I take working machinery for granted. Until it breaks, that is. You know equipment only breaks down on Friday night, during a lunch rush, or before a 400 brunch Sunday. Warranties? Doesn't matter, I can't find the file -- or pile -- with the specs, company information and operations manual.

Every time this happened, I'd kick myself and swear to get my act together. I'd promise to put my paperwork in order, and schedule regular maintenance checks to avoid the unavoidable.

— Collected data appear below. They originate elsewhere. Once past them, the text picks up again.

Sr2Cu4GeAs3 (space group C222, #21) by HSE -> density of states within about 0.4 eV of the Fermi energy 0.250 states/eV per atom
Mg4La2RhAg (space group Amm2, #38), neutral vacancy on the La sublattice (VLa) (17-fold site), 32-atom host supercell by GGA-PBEsol -> density of states within about 0.4 eV of the Fermi energy 0.634 states/eV per atom
BaIr2O6 (space group P-31m), neutral Ir vacancy, 27-atom cell by HSE -> density of states within about 0.4 eV of the Fermi energy 0.302 states/eV per atom
VGe2 (space group P6222) by PBEsol+SOC -> density of states within about 0.4 eV of the Fermi energy 0.528 states/eV per atom
Pu2Zn3Pd (space group R-3m) by r²SCAN (remark: not the ground state) -> density of states within about 0.4 eV of the Fermi energy 1.226 states/eV per atom, spin polarization ratio near the Fermi energy 53.18 %, maximum atom-resolved spin moment 5.361 Bohr magnetons
V2WMoTe8 (space group Pmm2, #25), As substituting for Te (As_{Te}) (next to 2 Mo and 1 V), 1 in every 16 substituted by rVV10 -> density of states within about 0.4 eV of the Fermi energy 0.616 states/eV per atom, total spin magnetic moment of the cell 2.924 Bohr magnetons, maximum atom-resolved spin moment 0.743 Bohr magnetons
SrMg4Zn (space group Pmma, #51), Cd substituting for Mg (CdMg) (next to 6 Mg, 4 Sr and 2 Zn), 1 in every 16 substituted by r²SCAN+SOC -> density of states within about 0.4 eV of the Fermi energy 0.447 states/eV per atom
TaW3S5Se3 (space group P1, #1), Sb substituting for Se (SbSe) (site 3 of 3), 1 in every 6 substituted by GFN1-xTB (tight binding) -> density of states within about 0.4 eV of the Fermi energy 0.389 states/eV per atom
WC-type ZrTe, vanadium substituting for Zr, 1 in every 18 substituted by GGA-PBEsol -> density of states within about 0.4 eV of the Fermi energy 0.353 states/eV per atom, spin polarization ratio near the Fermi energy 21.15 %, total spin magnetic moment of the cell 0.832 Bohr magnetons, maximum atom-resolved spin moment 1.336 Bohr magnetons
Mg5Zn4Al4 (space group P-1), neutral Zn-on-Mg antisite (4-fold site), 26-atom cell by LDA -> density of states within about 0.4 eV of the Fermi energy 0.392 states/eV per atom
Sc8N5 (space group R-3m, #166), neutral vacancy on the Sc sublattice (VSc) (site 3 of 4), 52-atom host supercell by r²SCAN+rVV10 -> density of states within about 0.4 eV of the Fermi energy 0.411 states/eV per atom
Co2ZrSi2 (space group I4/mmm, #139), Ir substituting for Co (IrCo), 25% Ir-doped by GGA-PBEsol -> density of states within about 0.4 eV of the Fermi energy 0.526 states/eV per atom
PtCu3 (space group Pm-3m, #221), Pb substituting for Cu (PbCu), 1 in every 24 substituted by r²SCAN+SOC -> density of states within about 0.4 eV of the Fermi energy 0.332 states/eV per atom
Y8GeSe3S3 (space group R-3m), neutral C interstitial, 30-atom cell by HISS -> density of states within about 0.4 eV of the Fermi energy 0.319 states/eV per atom
Ba2CuO3 (space group Immm, #71), S substituting for O (SO) (next to 2 Cu), 1 in every 15 substituted by GGA-PBEsol -> density of states within about 0.4 eV of the Fermi energy 0.129 states/eV per atom
Ti (space group P6/mmm), Nb substituting for Ti (11-fold site), 1 in 48 by HSE -> density of states within about 0.4 eV of the Fermi energy 0.675 states/eV per atom
Ca2PtSi (space group R3m, #160), Au substituting for Pt (AuPt), 1 in every 7 substituted by GGA-PBEsol -> density of states within about 0.4 eV of the Fermi energy 0.669 states/eV per atom
Pd5Ag3 (space group Cmmm) by r²SCAN -> density of states within about 0.4 eV of the Fermi energy 0.785 states/eV per atom, Voigt–Reuss–Hill shear modulus 43.73 GPa, Hill-averaged Young's modulus 119.5 GPa, Hill-averaged Poisson ratio 0.367, polycrystalline longitudinal sound velocity 4.290 km/s, shear sound speed (polycrystalline) 1.967 km/s
ZrTiNbN3 (space group C2/c, #15), neutral Zr-on-Nb antisite defect (ZrNb), 36-atom host supercell by vdW-DF2 -> density of states within about 0.4 eV of the Fermi energy 0.431 states/eV per atom
Mg7Au (space group Fm-3m, #225), Pb substituting for Mg (PbMg) (next to 12 Mg), 1 in every 56 substituted by GGA-PBEsol (remark: doubtful) -> density of states within about 0.4 eV of the Fermi energy 0.466 states/eV per atom
Sr3CaFe4O12 (space group Amm2), neutral Sr vacancy (site 3 of 3), 40-atom cell by r²SCAN -> density of states within about 0.4 eV of the Fermi energy 0.204 states/eV per atom, spin polarization ratio near the Fermi energy -5.58 %, maximum atom-resolved spin moment 3.172 Bohr magnetons
Ni3Sn2 (space group C2/m, #12) by r²SCAN -> density of states within about 0.4 eV of the Fermi energy 0.535 states/eV per atom
RuNiGaAl (space group Pmmm, #47), neutral vacancy on the Ga sublattice (VGa), 32-atom host supercell by HSE -> density of states within about 0.4 eV of the Fermi energy 0.170 states/eV per atom
LaHf2Zn9 (space group R-3m, #166), neutral vacancy on the Hf sublattice (VHf), 36-atom host supercell by HSEsol -> density of states within about 0.4 eV of the Fermi energy 0.457 states/eV per atom
BiSbAs2 (space group Pm), neutral As vacancy (next to 2 Bi and 4 Sb), 32-atom cell by GGA-PBEsol -> density of states within about 0.4 eV of the Fermi energy 0.273 states/eV per atom
Mg14AgIn (space group P4/mmm, #123), neutral vacancy on the Mg sublattice (VMg) (site 2 of 5), 32-atom host supercell by GGA-PBEsol -> density of states within about 0.4 eV of the Fermi energy 0.440 states/eV per atom
La3Pd2CuAl3 (space group P31m, #157) by HSE -> density of states within about 0.4 eV of the Fermi energy 0.429 states/eV per atom
CaAu6Ge2 (space group P4/mmm, #123), Zn substituting for Au (ZnAu) (12-fold site), 1 in every 24 substituted by GGA-PBEsol -> density of states within about 0.4 eV of the Fermi energy 0.309 states/eV per atom
Zr6RhSn (space group Pm-3, #200) by LDA -> density of states within about 0.4 eV of the Fermi energy 1.156 states/eV per atom
HfAg3S4 (space group P-43m, #215), Sc substituting for Hf (ScHf), 1 in every 4 substituted by r²SCAN+SOC -> density of states within about 0.4 eV of the Fermi energy 0.732 states/eV per atom
Pd3NiSi4 (space group Pm) by HSE -> density of states within about 0.4 eV of the Fermi energy 0.237 states/eV per atom
Ca2YAu3 (space group Cmmm, #65), neutral Y-on-Ca antisite defect (YCa), 24-atom host supercell by GGA-PBEsol -> density of states within about 0.4 eV of the Fermi energy 0.587 states/eV per atom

The average casual dining operation has half a million dollars in hard assets that need and deserve constant attention. A good preventive maintenance system is a must, and here are a few of the reasons why:

Time
It always takes less time, and it's infinitely more convenient to be proactive. Conduct maintenance checks when you're closed instead of dealing with a problem during a rush.

Money
It's a lot cheaper to make a small repair on your own time than pay a repairman overtime to fix a big problem. A comprehensive and regularly followed preventive maintenance system can help you operate 20% more efficiently, and cut your repair and maintenance costs.

Morale
Poor planning and inefficiencies can be the source of low morale and on-the-job injuries. Employees can get backaches from working on at a prep table that's too high or too low. Line cooks in overheated kitchens may leave for cooler climates. And no employees take pride in a workplace that's dirty and in disrepair. Ask your employees for suggestions on how to make their work environment more efficient and pleasant.

Guest Perception
What are the top three factors guests consider when choosing where to dine? Food, service and CLEANLINESS! That's right, cleanliness. That includes floors, walls and ceilings, as well as the condition of your bar, service stations, kitchen equipment and the soap dispensers in the bathrooms.

Safety & Sanitation
Keep your operation in tip-top sanitary condition and avoid foodborne illness. Make sure refrigeration is cold, and roasters are hot to avoid unwanted germs.